## Task to complete
Report every line of the records beneath this task that holds the string "r²SCAN".

## Provided records

○ ○ ○ ○ ○

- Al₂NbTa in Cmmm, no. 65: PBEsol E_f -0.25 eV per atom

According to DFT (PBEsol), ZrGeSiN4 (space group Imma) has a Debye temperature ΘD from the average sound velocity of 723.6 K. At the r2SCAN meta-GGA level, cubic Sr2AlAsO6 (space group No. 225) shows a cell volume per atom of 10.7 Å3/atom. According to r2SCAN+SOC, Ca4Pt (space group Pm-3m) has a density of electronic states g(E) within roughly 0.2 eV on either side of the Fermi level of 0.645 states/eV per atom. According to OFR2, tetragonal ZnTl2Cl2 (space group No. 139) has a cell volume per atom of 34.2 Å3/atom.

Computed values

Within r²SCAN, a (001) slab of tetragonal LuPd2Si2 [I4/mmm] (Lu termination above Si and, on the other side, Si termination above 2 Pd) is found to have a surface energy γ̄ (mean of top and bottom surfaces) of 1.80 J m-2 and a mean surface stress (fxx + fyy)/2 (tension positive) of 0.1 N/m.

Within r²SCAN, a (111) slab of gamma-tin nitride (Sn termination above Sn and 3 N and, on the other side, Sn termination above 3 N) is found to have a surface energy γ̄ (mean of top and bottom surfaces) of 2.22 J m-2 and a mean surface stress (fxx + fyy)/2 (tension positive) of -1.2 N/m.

○ ○ ○ ○ ○

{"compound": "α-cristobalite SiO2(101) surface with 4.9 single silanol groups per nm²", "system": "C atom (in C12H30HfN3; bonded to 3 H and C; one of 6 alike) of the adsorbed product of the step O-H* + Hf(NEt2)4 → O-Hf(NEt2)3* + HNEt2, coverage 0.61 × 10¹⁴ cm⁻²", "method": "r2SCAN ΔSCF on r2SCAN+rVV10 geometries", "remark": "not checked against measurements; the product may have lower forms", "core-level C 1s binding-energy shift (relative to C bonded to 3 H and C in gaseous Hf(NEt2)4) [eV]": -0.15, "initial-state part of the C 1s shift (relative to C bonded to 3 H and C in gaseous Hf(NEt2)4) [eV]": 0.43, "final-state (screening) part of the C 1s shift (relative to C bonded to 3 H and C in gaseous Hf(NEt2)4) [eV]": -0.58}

○ ○ ○ ○ ○

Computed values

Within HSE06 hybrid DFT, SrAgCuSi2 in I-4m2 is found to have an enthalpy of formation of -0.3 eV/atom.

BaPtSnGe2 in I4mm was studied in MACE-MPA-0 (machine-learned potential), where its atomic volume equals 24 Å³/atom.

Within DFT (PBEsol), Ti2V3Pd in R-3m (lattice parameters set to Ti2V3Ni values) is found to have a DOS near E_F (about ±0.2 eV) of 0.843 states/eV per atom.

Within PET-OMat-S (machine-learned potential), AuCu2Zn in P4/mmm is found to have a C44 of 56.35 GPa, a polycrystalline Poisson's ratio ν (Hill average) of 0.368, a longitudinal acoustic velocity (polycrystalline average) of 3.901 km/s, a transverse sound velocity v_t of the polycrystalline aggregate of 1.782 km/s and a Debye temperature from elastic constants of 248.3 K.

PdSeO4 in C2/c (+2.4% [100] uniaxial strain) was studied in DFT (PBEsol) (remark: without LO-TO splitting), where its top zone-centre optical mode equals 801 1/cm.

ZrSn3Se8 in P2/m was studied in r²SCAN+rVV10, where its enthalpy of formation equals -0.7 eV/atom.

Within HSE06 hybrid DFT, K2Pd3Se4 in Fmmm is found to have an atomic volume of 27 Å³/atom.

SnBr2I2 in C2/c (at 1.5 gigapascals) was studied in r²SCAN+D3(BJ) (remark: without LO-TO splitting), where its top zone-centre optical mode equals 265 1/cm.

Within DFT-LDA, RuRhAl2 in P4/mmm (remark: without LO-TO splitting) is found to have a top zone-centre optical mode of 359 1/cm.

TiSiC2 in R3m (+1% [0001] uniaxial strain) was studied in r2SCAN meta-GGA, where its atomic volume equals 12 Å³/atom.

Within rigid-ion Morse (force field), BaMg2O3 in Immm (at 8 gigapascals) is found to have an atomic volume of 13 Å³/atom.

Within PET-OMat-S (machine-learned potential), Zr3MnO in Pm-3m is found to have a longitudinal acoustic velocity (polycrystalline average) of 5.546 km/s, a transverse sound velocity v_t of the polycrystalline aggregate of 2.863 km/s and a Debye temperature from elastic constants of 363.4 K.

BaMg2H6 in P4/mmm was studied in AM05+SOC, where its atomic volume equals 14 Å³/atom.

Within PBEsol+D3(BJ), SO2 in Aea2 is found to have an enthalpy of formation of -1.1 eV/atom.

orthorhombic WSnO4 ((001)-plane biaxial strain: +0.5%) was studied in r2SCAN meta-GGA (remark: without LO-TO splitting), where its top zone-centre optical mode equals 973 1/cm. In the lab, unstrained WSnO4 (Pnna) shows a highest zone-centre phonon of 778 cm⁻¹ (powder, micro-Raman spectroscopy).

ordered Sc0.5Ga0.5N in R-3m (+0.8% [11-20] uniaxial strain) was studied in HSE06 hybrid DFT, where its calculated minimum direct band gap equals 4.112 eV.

○ ○ ○ ○ ○

## Solution to the problem
Within r²SCAN, a (001) slab of tetragonal LuPd2Si2 [I4/mmm] (Lu termination above Si and, on the other side, Si termination above 2 Pd) is found to have a surface energy γ̄ (mean of top and bottom surfaces) of 1.80 J m-2 and a mean surface stress (fxx + fyy)/2 (tension positive) of 0.1 N/m.
Within r²SCAN, a (111) slab of gamma-tin nitride (Sn termination above Sn and 3 N and, on the other side, Sn termination above 3 N) is found to have a surface energy γ̄ (mean of top and bottom surfaces) of 2.22 J m-2 and a mean surface stress (fxx + fyy)/2 (tension positive) of -1.2 N/m.
ZrSn3Se8 in P2/m was studied in r²SCAN+rVV10, where its enthalpy of formation equals -0.7 eV/atom.
SnBr2I2 in C2/c (at 1.5 gigapascals) was studied in r²SCAN+D3(BJ) (remark: without LO-TO splitting), where its top zone-centre optical mode equals 265 1/cm.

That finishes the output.